→ Instructions to follow
Using the review of Tycoon City, answer the following questions.
1. Which game does the review credit with giving the genre its identifying word?
2. What are the tasks offered by the game called?
3. In which part of New York do new districts open up as the player builds out a neighborhood and reaches gameplay goals?

Tycoon games are to the PC market what first-person shooters once were: ubiquitous and spread across the quality spectrum.  The genre has spawned great, long lasting games like Railroad Tycoon--the game that gave the genre its identifying word--to Prison Tycoon, a horrible piece of trash that is an obvious money grab and is too expensive at any price.  With that, it is interesting that no one has made a successful “city tycoon” game, where building and managing properties is at the forefront--perhaps SimCity’s presence is so dominant game developers think twice about challenging it. 

 

 

However, Tycoon City is not SimCity.  You do not manage infrastructure and levy taxes, instead you buy and sell properties and businesses, acquiring wealth through applied capitalism.  You expand your businesses through upgrades, and these upgrades affect multiple factors.  Build a bigger storefront sign, and you expand the reach your business has through the city.  Add another employee, and your customers become more satisfied.  Balance is forced upon you because each building can only be upgraded so much, so the player must decide what factor or factors is most important in running each business.  Also, businesses affect nearby resident’s happiness, based on what they want and what they need.  If you place the wrong business in a particular neighborhood, it results in angry residents and a poorly performing business.

 

The game offers several tasks to accomplish as well which are called Opportunities.  Successfully accomplishing Opportunities results in a range of rewards, but the real meat is landmark bonds.  When you save up so many landmark bonds, you can build a particular New York landmark, giving the neighborhood is own look and adding to your status in the game.  Other than the preset missions and landmarks, you are allowed to build whatever you want wherever you want.  You are also able to buy and sell businesses.  This can be used to bolster a sagging bottom line by selling off poor performers and buying profitable businesses, but your competitors can come in and buy that sold business and turn it around, allowing them a toehold in a neighborhood you’ve built. 

 

As you build out a neighborhood and reach gameplay goals, new districts in Manhattan open up to the player.  Each district, much like in Manhattan itself, has its own feel and demands.  The player must be cognizant to what the populace demands and what the competitors already supply.  Each person on the street can be queried to what they want and what their needs are.  Different types of people want different businesses available to them, even if the live in different neighborhoods.  The trick is to find the one particular business that will satisfy as many needs across demographics.

 

"Each district, much like in Manhattan itself, has its own feel and demands."

 

All of this is great in theory, but in practice, it isn’t pulled off particularly well.  To begin with, since upgrades are monetarily free, there isn’t much of a deterrent to build a business, let it generate a few months of lackluster profits, then sell it back to the city at a profit.  With the trouble it takes to place, upgrade, and expand a successful business, Tycoon City almost plays easier by being a slumlord than by nurturing the neighborhoods.  The capitalism aspect isn’t handled well, either.  This is a game without a game.  After a couple hours of playing it becomes obvious that you cannot lose.  The missions will all be successful--just some may take longer than others--and it is nearly impossible to lose money.  There are no penalties, taxes, or any other deterrents to building as fast and as furious as you can--plus you can always sell off businesses to fatten the coffers and keep constructing.  Your AI opponents are useless--they are neither aggressive nor very smart--so beating them in business is excruciatingly simple.  This is the biggest issue with Tycoon City.  You follow the instructions to a tee, rinse, and repeat, and finally win.  There are no real challenges.  After a few hours of playing, it becomes tiresome.

→ Provided data
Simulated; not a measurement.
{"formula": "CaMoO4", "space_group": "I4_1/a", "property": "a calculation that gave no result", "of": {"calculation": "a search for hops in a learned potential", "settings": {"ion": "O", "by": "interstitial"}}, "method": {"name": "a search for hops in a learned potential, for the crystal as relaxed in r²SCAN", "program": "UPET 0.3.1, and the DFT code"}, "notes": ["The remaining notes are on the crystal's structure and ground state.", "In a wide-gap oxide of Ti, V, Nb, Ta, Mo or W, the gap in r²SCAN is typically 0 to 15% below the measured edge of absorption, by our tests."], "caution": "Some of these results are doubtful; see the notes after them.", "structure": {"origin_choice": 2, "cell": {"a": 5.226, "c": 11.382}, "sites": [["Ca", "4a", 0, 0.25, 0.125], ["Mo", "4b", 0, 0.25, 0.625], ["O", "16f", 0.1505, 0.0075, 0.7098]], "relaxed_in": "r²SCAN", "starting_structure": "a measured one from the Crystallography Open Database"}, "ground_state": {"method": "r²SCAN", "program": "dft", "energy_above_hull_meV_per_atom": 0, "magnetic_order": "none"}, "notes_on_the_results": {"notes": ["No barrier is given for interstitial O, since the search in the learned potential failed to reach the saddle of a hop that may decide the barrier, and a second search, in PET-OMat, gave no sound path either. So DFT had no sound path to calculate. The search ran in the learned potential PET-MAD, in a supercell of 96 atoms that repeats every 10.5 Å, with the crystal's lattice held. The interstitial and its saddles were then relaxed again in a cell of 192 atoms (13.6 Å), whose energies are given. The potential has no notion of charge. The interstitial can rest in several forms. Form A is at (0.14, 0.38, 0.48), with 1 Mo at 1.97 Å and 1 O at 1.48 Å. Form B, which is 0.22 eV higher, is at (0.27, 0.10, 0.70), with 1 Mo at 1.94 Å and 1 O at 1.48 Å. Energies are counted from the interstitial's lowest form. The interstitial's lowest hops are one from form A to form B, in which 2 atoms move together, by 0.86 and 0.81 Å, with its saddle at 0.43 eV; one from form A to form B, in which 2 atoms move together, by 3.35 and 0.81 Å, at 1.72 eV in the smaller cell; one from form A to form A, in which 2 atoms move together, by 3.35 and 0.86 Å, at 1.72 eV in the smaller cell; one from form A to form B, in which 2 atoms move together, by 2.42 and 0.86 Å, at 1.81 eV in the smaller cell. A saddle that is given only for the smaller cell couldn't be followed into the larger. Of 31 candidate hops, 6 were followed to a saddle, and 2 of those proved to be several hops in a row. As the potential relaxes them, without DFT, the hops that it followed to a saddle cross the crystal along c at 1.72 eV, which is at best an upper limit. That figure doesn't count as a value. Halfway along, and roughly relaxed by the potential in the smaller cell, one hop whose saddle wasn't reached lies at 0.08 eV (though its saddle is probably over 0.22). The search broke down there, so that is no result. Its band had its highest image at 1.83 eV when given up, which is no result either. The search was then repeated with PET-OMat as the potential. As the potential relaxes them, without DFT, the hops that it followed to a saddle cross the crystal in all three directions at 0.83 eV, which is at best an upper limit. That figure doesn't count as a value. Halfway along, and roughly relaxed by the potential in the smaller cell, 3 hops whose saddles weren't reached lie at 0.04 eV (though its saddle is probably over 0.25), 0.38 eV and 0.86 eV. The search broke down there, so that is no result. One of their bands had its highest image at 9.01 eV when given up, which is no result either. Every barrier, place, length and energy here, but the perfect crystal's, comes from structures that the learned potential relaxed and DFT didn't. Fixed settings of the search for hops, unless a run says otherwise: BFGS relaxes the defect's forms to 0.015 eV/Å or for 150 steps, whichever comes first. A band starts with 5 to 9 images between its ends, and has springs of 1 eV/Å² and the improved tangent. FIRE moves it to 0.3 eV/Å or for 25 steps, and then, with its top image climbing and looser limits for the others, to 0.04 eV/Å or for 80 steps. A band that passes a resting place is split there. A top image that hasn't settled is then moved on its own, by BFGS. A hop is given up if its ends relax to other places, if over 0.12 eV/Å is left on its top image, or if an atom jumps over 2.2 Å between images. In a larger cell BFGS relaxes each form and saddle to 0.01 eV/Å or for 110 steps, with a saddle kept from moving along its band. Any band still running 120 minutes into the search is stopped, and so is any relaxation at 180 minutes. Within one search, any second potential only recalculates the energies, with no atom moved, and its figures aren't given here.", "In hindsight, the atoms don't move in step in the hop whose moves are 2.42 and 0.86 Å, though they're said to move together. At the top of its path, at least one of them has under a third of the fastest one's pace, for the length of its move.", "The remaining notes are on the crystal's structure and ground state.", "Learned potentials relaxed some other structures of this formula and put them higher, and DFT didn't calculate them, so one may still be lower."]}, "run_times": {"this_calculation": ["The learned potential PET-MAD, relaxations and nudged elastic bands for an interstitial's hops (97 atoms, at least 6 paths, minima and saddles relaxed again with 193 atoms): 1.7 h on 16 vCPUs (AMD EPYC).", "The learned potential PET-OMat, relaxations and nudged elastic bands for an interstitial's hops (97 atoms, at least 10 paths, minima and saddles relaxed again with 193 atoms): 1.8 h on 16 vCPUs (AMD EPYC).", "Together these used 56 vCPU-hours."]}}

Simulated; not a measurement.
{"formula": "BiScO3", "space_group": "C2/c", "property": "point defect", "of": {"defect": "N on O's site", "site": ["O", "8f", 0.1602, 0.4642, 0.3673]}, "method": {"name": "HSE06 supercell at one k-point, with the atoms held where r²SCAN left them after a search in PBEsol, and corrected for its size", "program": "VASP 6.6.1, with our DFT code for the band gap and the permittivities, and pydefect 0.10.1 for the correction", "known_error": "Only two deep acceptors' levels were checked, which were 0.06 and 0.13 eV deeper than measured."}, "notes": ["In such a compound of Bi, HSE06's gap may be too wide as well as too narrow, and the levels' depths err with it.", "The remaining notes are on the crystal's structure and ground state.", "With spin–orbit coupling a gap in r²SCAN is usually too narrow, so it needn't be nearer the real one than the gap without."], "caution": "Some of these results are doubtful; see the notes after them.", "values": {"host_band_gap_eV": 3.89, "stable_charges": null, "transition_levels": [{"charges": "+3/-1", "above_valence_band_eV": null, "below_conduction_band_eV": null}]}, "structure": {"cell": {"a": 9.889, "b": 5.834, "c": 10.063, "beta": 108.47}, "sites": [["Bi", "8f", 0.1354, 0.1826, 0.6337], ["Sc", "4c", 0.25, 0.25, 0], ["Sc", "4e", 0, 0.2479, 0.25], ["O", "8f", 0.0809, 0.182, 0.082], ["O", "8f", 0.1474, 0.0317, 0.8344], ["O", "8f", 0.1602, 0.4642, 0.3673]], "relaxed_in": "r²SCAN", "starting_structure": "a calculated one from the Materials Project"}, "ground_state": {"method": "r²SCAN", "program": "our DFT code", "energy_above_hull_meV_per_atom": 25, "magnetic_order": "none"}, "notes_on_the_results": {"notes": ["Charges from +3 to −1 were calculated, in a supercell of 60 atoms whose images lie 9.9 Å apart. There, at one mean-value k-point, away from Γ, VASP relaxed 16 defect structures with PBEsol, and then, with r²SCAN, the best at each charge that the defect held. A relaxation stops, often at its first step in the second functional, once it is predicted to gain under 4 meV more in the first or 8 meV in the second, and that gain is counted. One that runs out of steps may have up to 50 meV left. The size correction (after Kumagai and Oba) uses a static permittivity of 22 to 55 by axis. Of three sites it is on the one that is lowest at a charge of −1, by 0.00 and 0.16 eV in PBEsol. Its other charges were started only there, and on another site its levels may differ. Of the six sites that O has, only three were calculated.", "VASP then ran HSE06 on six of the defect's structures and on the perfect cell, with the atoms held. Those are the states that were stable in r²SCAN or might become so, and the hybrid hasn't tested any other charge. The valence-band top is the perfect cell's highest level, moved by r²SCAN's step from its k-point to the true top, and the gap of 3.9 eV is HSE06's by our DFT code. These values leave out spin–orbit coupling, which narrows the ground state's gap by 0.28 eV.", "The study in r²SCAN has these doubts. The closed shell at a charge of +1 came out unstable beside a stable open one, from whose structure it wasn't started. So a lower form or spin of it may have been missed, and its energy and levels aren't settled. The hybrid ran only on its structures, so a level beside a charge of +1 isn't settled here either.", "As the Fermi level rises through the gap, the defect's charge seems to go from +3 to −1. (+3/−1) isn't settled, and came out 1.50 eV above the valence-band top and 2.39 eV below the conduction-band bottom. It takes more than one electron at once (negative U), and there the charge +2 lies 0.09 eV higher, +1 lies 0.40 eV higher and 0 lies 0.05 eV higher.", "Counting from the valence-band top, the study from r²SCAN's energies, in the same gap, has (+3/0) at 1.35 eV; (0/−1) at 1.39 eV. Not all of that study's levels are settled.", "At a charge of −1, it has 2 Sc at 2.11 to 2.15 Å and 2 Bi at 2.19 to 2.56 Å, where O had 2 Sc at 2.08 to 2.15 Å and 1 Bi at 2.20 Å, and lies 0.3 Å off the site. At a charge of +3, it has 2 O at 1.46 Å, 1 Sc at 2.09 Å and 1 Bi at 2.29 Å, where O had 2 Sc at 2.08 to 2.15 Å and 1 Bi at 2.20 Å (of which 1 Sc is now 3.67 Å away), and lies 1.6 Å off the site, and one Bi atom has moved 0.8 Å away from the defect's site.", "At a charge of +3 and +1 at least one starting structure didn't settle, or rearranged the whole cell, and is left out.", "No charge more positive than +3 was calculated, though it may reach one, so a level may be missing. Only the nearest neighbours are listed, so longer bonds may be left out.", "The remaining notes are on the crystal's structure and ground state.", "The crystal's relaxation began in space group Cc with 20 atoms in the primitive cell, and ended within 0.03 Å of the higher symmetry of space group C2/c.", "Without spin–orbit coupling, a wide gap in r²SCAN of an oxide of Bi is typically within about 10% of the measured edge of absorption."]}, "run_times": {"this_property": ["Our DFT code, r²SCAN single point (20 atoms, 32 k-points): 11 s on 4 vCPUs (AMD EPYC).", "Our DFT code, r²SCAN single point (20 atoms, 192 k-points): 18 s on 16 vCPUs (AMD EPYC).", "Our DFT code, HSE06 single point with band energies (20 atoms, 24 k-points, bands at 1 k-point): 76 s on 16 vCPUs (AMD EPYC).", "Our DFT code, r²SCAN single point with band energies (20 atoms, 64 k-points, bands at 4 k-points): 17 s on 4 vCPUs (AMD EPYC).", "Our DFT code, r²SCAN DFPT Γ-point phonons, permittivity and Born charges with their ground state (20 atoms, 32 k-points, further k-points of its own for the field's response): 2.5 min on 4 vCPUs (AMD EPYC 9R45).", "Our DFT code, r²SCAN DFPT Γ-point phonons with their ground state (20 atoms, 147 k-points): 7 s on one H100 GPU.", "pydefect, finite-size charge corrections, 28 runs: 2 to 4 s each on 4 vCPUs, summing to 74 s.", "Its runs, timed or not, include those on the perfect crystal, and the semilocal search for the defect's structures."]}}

→ Your response
1. Railroad Tycoon
2. Opportunities
3. Manhattan